I had quite a little blog post typed up about Ms. Stein. I didn’t get to a definitive conclusion, but certainly speculated. You know? I don’t think she’s an easy one to easily come to terms with, at any rate. And then, something happened, and it’s gone. And I’m fighting this really awful bug, and my head is congested, and this is burdensome. Oh well. This revision of sorts will leave something to the imagination.
Gertrude Stein is delicate reading. I am still not sure I’ve cracked her code, as it were. I began, first, by reading her lines in a sort of mantra-like way. After having taken in so many varying pieces of imagery, I started to simply disassociate what I was reading and instead focused mindfully on the images conjured up in my head. Based on our lecture Tuesday, I’m not quite sure whether or not this was Stein’s intention.

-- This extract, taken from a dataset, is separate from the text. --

formula; symmetry; functional; result
NbSr2KO5; Immm, No. 71; r2SCAN; mean electron mass 1.70 m_e
RbKHgBr4; P21/m; r2SCAN+rVV10; "mean Bader basin volume (Rb) 29.3 Å³; mean Bader basin volume (K) 22.2 Å³; mean Bader basin volume (Hg) 25.3 Å³; mean Bader basin volume (Br) 42.4 Å³"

Then I began to highlight the prevalent use of repetition among selections, such as the use of the word “spreading” in “A Carafe That is a Blind Glass,” “A Piano,” and “A Little Bit of Tumbler.” I wondered whether Stein was trying to get readers to disassociate the denotative meanings of the words and simply to marvel at the sonic beauty of their sounds. This I believe we emphatically dismissed in class (though the harmony of her word selections still prevails.)

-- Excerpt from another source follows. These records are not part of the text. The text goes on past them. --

| compound | symmetry | theory | calculated energy band gap [eV] |
|---|---|---|---|
| monoclinic lithium metatitanate | C2/c, #15 | HSEsol | 3.99 |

Calculated properties

- O4 V2 Zn1 (space group Cm, monoclinic): HSE06 hybrid DFT calculated band gap 2.77 eV
- Bi1 Lu1 O6 Yb2 (space group P2$_1$/c, monoclinic): r2SCAN meta-GGA calculated band gap 0.18 eV
- Pd9 Pt1 Sc2 (space group P4/mmm, tetragonal): r2SCAN meta-GGA calculated band gap 0.00 eV
- Fr2CuBrCl3 (space group I4mm): r2SCAN+rVV10 calculated band gap 0.00 eV
- La3 O14 Pr1 Zr4 (space group R$\bar{3}$m, rhombohedral): HSE06 hybrid DFT (remark: 4f levels left out) calculated band gap 5.51 eV
- Hf2 Pt1 Si2 (space group P4/mbm, tetragonal): HSE06 hybrid DFT calculated band gap 0.00 eV
- Cu1 Ru4 Ti5 (space group P4/mmm, tetragonal): r2SCAN meta-GGA calculated band gap 0.00 eV
- Br1 Cl2 O1 Ta1 (space group C2/m, monoclinic): r2SCAN+rVV10 calculated band gap 3.04 eV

Gertrude Stein is a again a delicate read. The breaking down of her syntax into its simplest components, the imaginative speculations that are necessary to understanding her intentions, these are not easily done. I confess I’m still working on it. I can certainly she is a poet who does well to be read at length, to have her style absorbed. Certain poetic elements are retained, despite the meanings of the work being broken down. The parallel phrasings of “A Piano,” for example, create a work that almost flows according to a meter. Still, the arrival with any of Stein’s is as perplexing as any other. If anyone’s gotten farther along the way than I have, I’d love to talk about it. My grade will certainly benefit from it at any rate.